Metal-Organic Framework-Derived Core-Shell Nanospheres Anchored on Fe-Filled Carbon Nanotube Sponge for Strong Wideband Microwave Absorption

Metal-organic frameworks (MOFs) are booming as a promising precursor for constructing lightweight, high-efficiency microwave absorbing (MA) material. However, it is still a challenge to rationally design three-dimensional (3D), porous MOF-derived MA materials with a stable structure and strong and wideband MA performance. Herein, a 3D hybrid nanostructure (CNT/FeCoNi@C) comprising MOF-derived magnetic nanospheres and Fe-filled carbon nanotube (CNT) sponge has been controllably fabricated to enhance the absorption ability and broaden the effective absorption bandwidth (EAB).
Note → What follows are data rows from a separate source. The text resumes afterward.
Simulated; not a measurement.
{"material": "amorphous Al₄₀Si₄₀Ca₂₀ oxide", "nominal_atomic_percent": {"Al": 15.38, "Ca": 7.69, "O": 61.54, "Si": 15.38}, "how_its_cells_were_made": "The learned potential PET-MAD-S 1.6 cooled 6 melts of about 104 atoms (starting temperature 4000 to 4400 K) at 89 to 96 K/ps, with its pressure corrected to DFT's, to 45% of their starting temperature, and then to 300 K in a few ps. VASP, in r²SCAN+rVV10 without spin, then relaxed each glass's atoms and volume at 0 K. Springs kept the hot anions from pairing. So fast a quench leaves more disorder than a real glass has, and the composition may really crystallise or unmix.", "cell": "Number 5 of 6. One cell's values scatter about the glass's.", "atoms_in_the_cell": {"Al": 16, "Ca": 8, "O": 64, "Si": 16}, "structure": {"method": "A learned potential's quench, last relaxed in r²SCAN+rVV10 by our DFT code.", "cubic_cell_side_angstrom": 10.98, "positions_angstrom": {"Al": [[9.11, 4.52, 8.05], [4.8, 6.18, 7.64], [4.39, 9.95, 2.55], [3.11, 7.57, 4.03], [2.37, 10.03, 4.8], [8.39, 1.86, 5.86], [3.87, 7.17, 1.32], [9.56, 2.07, 9.03], [5.5, 10.83, 9.33], [8.51, 6.99, 9.81], [5.22, 1.29, 6.6], [1.65, 0.85, 2.45], [0.31, 1.43, 5.3], [8.77, 9.92, 5.15], [3.0, 3.69, 1.56], [10.88, 8.56, 10.91]], "Ca": [[0.03, 2.96, 0.52], [5.53, 9.35, 5.98], [7.4, 8.5, 2.68], [8.18, 7.11, 6.28], [0.24, 6.58, 2.38], [1.33, 3.15, 8.3], [3.17, 9.79, 10.81], [6.2, 4.61, 10.93]], "O": [[6.1, 4.6, 3.97], [9.07, 10.05, 3.35], [2.58, 2.81, 9.94], [5.37, 4.69, 7.1], [10.01, 8.39, 5.26], [2.32, 10.95, 8.71], [5.7, 10.94, 7.61], [4.4, 6.5, 4.39], [3.8, 9.23, 4.08], [3.23, 6.65, 7.11], [9.76, 0.61, 5.49], [0.68, 7.27, 7.07], [5.99, 10.52, 2.94], [6.52, 2.43, 6.81], [4.46, 3.18, 0.63], [6.43, 2.09, 3.09], [0.24, 3.17, 4.95], [8.84, 6.27, 8.31], [1.34, 4.78, 6.69], [2.52, 7.2, 2.47], [2.04, 4.95, 0.67], [6.69, 0.14, 10.53], [4.92, 0.81, 4.94], [0.9, 9.89, 10.46], [3.01, 10.31, 6.36], [0.41, 6.9, 10.95], [7.47, 4.11, 8.69], [4.71, 8.69, 1.41], [5.12, 6.35, 9.42], [8.86, 0.02, 9.17], [3.55, 4.28, 3.11], [7.13, 8.03, 9.92], [8.74, 6.64, 2.6], [1.44, 0.44, 4.22], [0.34, 6.07, 4.72], [8.76, 1.94, 10.66], [7.67, 4.14, 2.03], [10.62, 8.83, 1.64], [9.67, 4.92, 6.37], [1.22, 1.33, 6.8], [8.25, 3.12, 4.6], [5.07, 5.94, 1.82], [4.85, 9.16, 9.43], [3.68, 1.8, 7.26], [10.26, 3.75, 9.19], [2.97, 10.78, 1.99], [0.17, 1.33, 9.46], [1.72, 5.65, 9.05], [9.6, 8.5, 9.66], [10.22, 4.71, 1.63], [2.97, 7.28, 10.79], [1.64, 8.33, 4.84], [10.92, 10.03, 8.03], [7.39, 0.46, 5.1], [7.36, 8.71, 4.89], [5.26, 3.05, 9.21], [9.1, 2.41, 7.38], [1.83, 2.45, 1.86], [8.25, 5.84, 0.14], [5.88, 7.62, 7.48], [10.98, 0.52, 1.93], [8.52, 9.32, 7.13], [4.28, 0.8, 10.18], [8.83, 10.45, 0.84]], "Si": [[4.77, 5.29, 3.35], [2.6, 0.62, 7.23], [9.93, 10.27, 2.04], [1.78, 6.15, 7.5], [9.39, 9.64, 8.41], [4.08, 2.4, 10.21], [0.07, 4.63, 5.6], [8.75, 5.35, 1.64], [7.18, 3.49, 3.47], [5.76, 7.85, 9.16], [1.82, 6.15, 10.61], [6.22, 0.76, 3.97], [6.17, 3.57, 7.93], [8.22, 0.42, 10.66], [0.77, 10.85, 9.16], [0.33, 7.56, 5.51]]}}, "density": {"method": "The volume that VASP's r²SCAN+rVV10 gave after the learned potential's quench.", "known_error": "It was 4% from the measured density (root mean square) in 45 oxide glasses and dense films.", "g_per_cm3": 2.79}, "thermal_conductivity": {"method": "Calculated by the harmonic theory of Allen and Feldman, in r²SCAN+rVV10 without spin, by our plane-wave PAW DFT code. That relaxed the cell's atoms again at its volume, to 0.003 eV/Å, and found its force constants by perturbation theory, at 500 eV and Γ. They were interpolated to 4×4×4 wavevectors, with the long-ranged forces of the Born charges. A mode's diffusivity sums its couplings to the others by the heat flux, and we gave that sum's delta function a Gaussian's standard deviation of 1.3 meV, which is four spacings of the lower half of the modes. The modes have Bose–Einstein statistics, and the structure is frozen at every temperature. Anharmonicity, the long free paths of sound waves, any electrons' heat and a film's interfaces are left out.", "known_error": "It usually reads low, and it failed its check on films. For about 55 bulk oxide glasses at room temperature, it gave a median 0.8 of the measured value, and 0.65 to 1.1 for eight in ten. About a quarter of those were measured as diffusivities, which we multiplied by our own heat capacities. For 19 oxide and nitride films the median was 0.8 too, but that range was 0.5 to 1.6, and it predicted the changes between one laboratory's films no better than assuming none. In–Zn and In–Ga–Zn oxides read 0.45 to 0.75, and no oxide of Hf or Zr could be checked. Other temperatures are nearly unchecked, and the cold values can be much lower still, as Si₃N₄'s was at 100 K.", "at_300_k_w_per_m_k": 0.964, "along_x_y_and_z_at_300_k_w_per_m_k": [0.922, 1.08, 0.89], "by_temperature_w_per_m_k": {"100 K": 0.464, "150 K": 0.66, "200 K": 0.797, "250 K": 0.893, "300 K": 0.964, "400 K": 1.06, "500 K": 1.11, "600 K": 1.15}}, "dielectric_response": {"method": "Perturbation theory in r²SCAN+rVV10 by our DFT code, on a shifted 2×2×2 mesh, with the ions' part from the harmonic modes at Γ. One soft mode can dominate that part in a cell.", "known_error": "These weren't themselves checked against measurements. In 356 oxide cells both constants were a median 2% above those of a method in VASP, whose static constant erred by about 25% against measured oxides. That one was 1.6 to 1.8 times too high for five of nine films with much La or Zr, and only 0.4 to 0.6 of the four highest measured constants, those of Nb₂O₅, SrTa₂O₆, LaLuO₃ and a bismuth borate.", "electronic_dielectric_constant": 2.6, "static_dielectric_constant": 7.4, "mean_born_charges_e": {"Al": 2.68, "Ca": 2.38, "O": -1.74, "Si": 3.08}}, "run_times": ["r²SCAN+rVV10 relaxation, perturbation theory with a field and Allen–Feldman sums in our DFT code (104 atoms): 420 s on 16 vCPUs (AMD EPYC)."]}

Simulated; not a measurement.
{"formula": "RaCuTe2O7", "space_group": "Ama2", "property": "effective masses", "method": {"name": "r²SCAN without spin–orbit coupling or phonons, as the bare bands' conductivity masses, averaged over each edge's carriers at 300 K", "program": "The DFT code and BoltzTraP2 26.3.1"}, "notes": ["A carrier's mass is the harmonic mean over directions.", "The distance to the next band is the least at one k-point, among the states within 0.1 eV of the edge.", "The moments are held in their order, which a real crystal may have lost at 300 K. Another order, even of nearly the same energy, can halve or double a heavy mass.", "Values are capped at 50 mₑ. A heavier mass is only rough, and the interpolation's noise can make it far too light.", "The remaining notes are on the crystal's structure and ground state.", "Nearly all the compounds of Ra from which the hull is built are copies of like elements' compounds, so a missing competing phase is likelier than usual.", "r²SCAN can choose the wrong magnetic order, or give one to a crystal that really has none."], "caution": "Some of these results are doubtful; see the notes after them.", "structure": {"cell": {"a": 5.512, "b": 15.976, "c": 7.259}, "sites": [["Ra", "4b", 0.25, 0.21, 0], ["Cu", "4b", 0.25, 0.1275, 0.4905], ["Te", "4b", 0.25, 0.4245, 0.7414], ["Te", "4b", 0.25, 0.4305, 0.2443], ["O", "4a", 0, 0, 0.1349], ["O", "4b", 0.25, 0.3703, 0.4997], ["O", "4b", 0.25, 0.4817, 0.9741], ["O", "8c", 0.003, 0.3475, 0.8123], ["O", "8c", 0.0068, 0.1413, 0.6871]], "relaxed_in": "r²SCAN", "starting_structure": "a guess, made by putting other elements into another crystal's structure, with its cell estimated from like compounds, by learned potentials and a fit to DFT's volumes"}, "values": {"electron_mass_mₑ": 2.3, "electron_masses_by_direction_mₑ": {"along a": 1.2, "along c": 1.9, "along b": "over 50"}, "electron_density_of_states_mass_mₑ": 4.0, "effective_density_of_conduction_states_at_300_K_per_cm3": 2e+20, "distance_to_the_next_conduction_band_of_its_spin_eV": 0.01, "hole_mass_mₑ": 6.9, "hole_masses_by_direction_mₑ": {"along c": 2.5, "along a": 25, "along b": "over 50"}, "hole_density_of_states_mass_mₑ": 8.5, "effective_density_of_valence_states_at_300_K_per_cm3": 6.3e+20, "distance_to_the_next_valence_band_of_its_spin_eV": 0.01}, "ground_state": {"method": "r²SCAN", "program": "dft", "energy_above_hull_meV_per_atom": 0, "magnetic_order": "antiferromagnetic"}, "notes_on_the_results": {"notes": ["Electrons: 1.25 mₑ along a, 1.93 along c and 220 along b, with a harmonic mean of 2.27. Their density-of-states mass, with all bands and valleys, is 4.04 mₑ. At the edge's own wavevector, the next band of its spin lies 0.06 eV higher. Among the states within 0.1 eV of the edge, that vertical distance falls to about 0.01 eV.", "Holes: 2.55 mₑ along c, 24.9 along a and 420 along b, with a harmonic mean of 6.90. Their density-of-states mass, with all bands and valleys, is 8.54 mₑ. At the edge's own wavevector, the next band of its spin lies 0.04 eV lower. Among the states within 0.1 eV of the edge, that vertical distance falls to about 0.01 eV.", "The gap of these bands, 1.68 eV, is well under HSE06's, 3.63, but HSE06 can overstate the gaps of such compounds, so either may be the nearer.", "The magnetic cell is twice as large as the crystal's primitive cell. That folds the bands, so the next band can be the same one, brought from another wavevector.", "The remaining notes are on the crystal's structure and ground state.", "Without a U, the gap in r²SCAN of a compound with moments on an open d shell can be several times too narrow."], "on_the_method": {"known_error": "We have no test on magnets or on bands as narrow as its holes', whose masses depend strongly on the functional, and whose real carriers often hop as small polarons."}}, "run_times": {"this_property": ["r²SCAN single point with band energies, 8 runs (44 atoms, 60 k-points, spin-polarised): from 2.1 min (bands at 1 k-point) to 23 min (bands at 160 k-points) on 16 vCPUs, summing to 86 min.", "BoltzTraP2, band interpolation and Boltzmann transport (44 atoms, 12 bands, 361 irreducible k-points): 4 s on 4 vCPUs (Intel Xeon).", "Together these used 23 vCPU-hours."]}}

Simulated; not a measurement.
{"formula": "C18H18ClNOS", "space_group": "P-1", "property": "spin–orbit splittings at the band edges", "method": {"name": "r²SCAN with spin–orbit coupling", "program": "dft", "known_error": "In our tests on 11 semiconductors with no atom heavier than tellurium, r²SCAN's split-off energies were typically 5% under the measured ones (in Carrier and Wei, arXiv:cond-mat/0403409), while its gaps are usually too narrow, and its spin splittings have had only one test against measurement (Sakano et al., arXiv:1205.3005)."}, "notes": ["The bands, and so the gap, were made self-consistent with spin–orbit coupling, with no atom moved.", "The crystal has an inversion, which with time reversal keeps every level twofold, so no band's spins are split.", "Coordinates of k are in the reciprocal axes of the conventional cell.", "The remaining notes are on the crystal's structure and ground state.", "In a crystal of molecules, the gap in r²SCAN+rVV10 was typically 35 to 45% narrower than by G₀W₀ in our tests."], "values": {"r²SCAN_gap_without_the_coupling_eV": 2.4, "r²SCAN_gap_with_the_coupling_eV": 2.4, "valence_top_at": "near k = (−0.33, 0.42, 0.12)", "conduction_bottom_at": "zone-boundary point k = (0.5, 0.5, 0)", "valence_spin_splitting_meV": 0, "valence_spin_splitting_coefficient_α_eV_Å": 0, "conduction_spin_splitting_meV": 0, "conduction_spin_splitting_coefficient_α_eV_Å": 0}, "structure": {"cell": {"a": 6.149, "b": 8.078, "c": 16.432, "alpha": 76.35, "beta": 84.17, "gamma": 78.36}, "sites": [["C", "2i", 0.0082, 0.2754, 0.4142], ["C", "2i", 0.0529, 0.652, 0.802], ["C", "2i", 0.0802, 0.9794, 0.6274], ["C", "2i", 0.0783, 0.6923, 0.9425], ["C", "2i", 0.1471, 0.2311, 0.0575], ["C", "2i", 0.1741, 0.6328, 0.8718], ["C", "2i", 0.1698, 0.2676, 0.1978], ["C", "2i", 0.1861, 0.3247, 0.3611], ["C", "2i", 0.2117, 0.6793, 0.016], ["C", "2i", 0.2705, 0.2109, 0.1264], ["C", "2i", 0.2725, 0.4633, 0.383], ["C", "2i", 0.267, 0.2882, 0.6981], ["C", "2i", 0.3063, 0.8485, 0.5199], ["C", "2i", 0.3209, 0.2172, 0.7807], ["C", "2i", 0.3692, 0.6366, 0.2384], ["C", "2i", 0.4177, 0.5669, 0.3221], ["C", "2i", 0.4022, 0.392, 0.6463], ["C", "2i", 0.4966, 0.7481, 0.1871], ["H", "2i", 0.0463, 0.6432, 0.5408], ["H", "2i", 0.0804, 0.1047, 0.5837], ["H", "2i", 0.0765, 0.017, 0.3355], ["H", "2i", 0.1333, 0.6064, 0.7475], ["H", "2i", 0.197, 0.8067, 0.0303], ["H", "2i", 0.1213, 0.2627, 0.6749], ["H", "2i", 0.2179, 0.9546, 0.6683], ["H", "2i", 0.2262, 0.1858, 0.0026], ["H", "2i", 0.2282, 0.6072, 0.2135], ["H", "2i", 0.1518, 0.594, 0.0722], ["H", "2i", 0.2901, 0.9738, 0.4754], ["H", "2i", 0.3488, 0.5732, 0.8699], ["H", "2i", 0.3217, 0.745, 0.4864], ["H", "2i", 0.3874, 0.6294, 1.0034], ["H", "2i", 0.3675, 0.4425, 0.5808], ["H", "2i", 0.445, 0.1505, 0.1255], ["H", "2i", 0.4558, 0.8306, 0.5541], ["H", "2i", 0.4559, 0.8068, 0.1229], ["O", "2i", 0.2328, 0.4985, 0.4531], ["N", "2i", 0.1124, 0.8465, 0.5789], ["S", "2i", 0.3379, 0.2218, 0.2846], ["Cl", "2i", 0.1586, 0.0791, 0.8438]], "relaxed_in": "r²SCAN+rVV10", "starting_structure": "a measured one from the Crystallography Open Database"}, "ground_state": {"method": "r²SCAN+rVV10", "program": "dft", "energy_above_hull_meV_per_atom": 209, "magnetic_order": "none"}, "notes_on_the_results": {"notes": ["Without the coupling, neither edge is a threefold level that lies clear of the other bands, so no split-off energy is given.", "The remaining notes are on the crystal's structure and ground state.", "Its volume ends 8% smaller than in the measured structure from which it began. The calculation leaves out thermal and zero-point expansion."]}, "run_times": {"this_property": ["r²SCAN single point, 2 runs (80 atoms): 20 s (18 k-points) and 46 s (48 k-points) on 16 vCPUs (Intel Xeon).", "r²SCAN single point with band energies, 2 runs (80 atoms, 18 k-points): 37 s (bands at 45 k-points) and 48 s (bands at 58 k-points) on 16 vCPUs (Intel Xeon).", "r²SCAN+SOC single point with band energies (80 atoms, 18 k-points, with a search for the band edges over many further k-points): 52 s on 16 vCPUs (Intel Xeon).", "Together these used 54 vCPU-minutes."]}}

The magnetic nanospheres are uniformly anchored on the CNT skeleton, forming hybrid network structures, which enhance interface polarization, electron transportation, and impedance matching. The minimum reflection loss (RL) and EAB of the as-prepared CNT/FeCoNigC sponges reach -51.7 dB and 6.0 GHz, respectively, outperforming most reported MOF-based wave absorbers. This work provides not only a novel design of MOF-derived 3D nanostructures but also an effective guide for the optimization of electromagnetic properties and absorbing performance in MA material.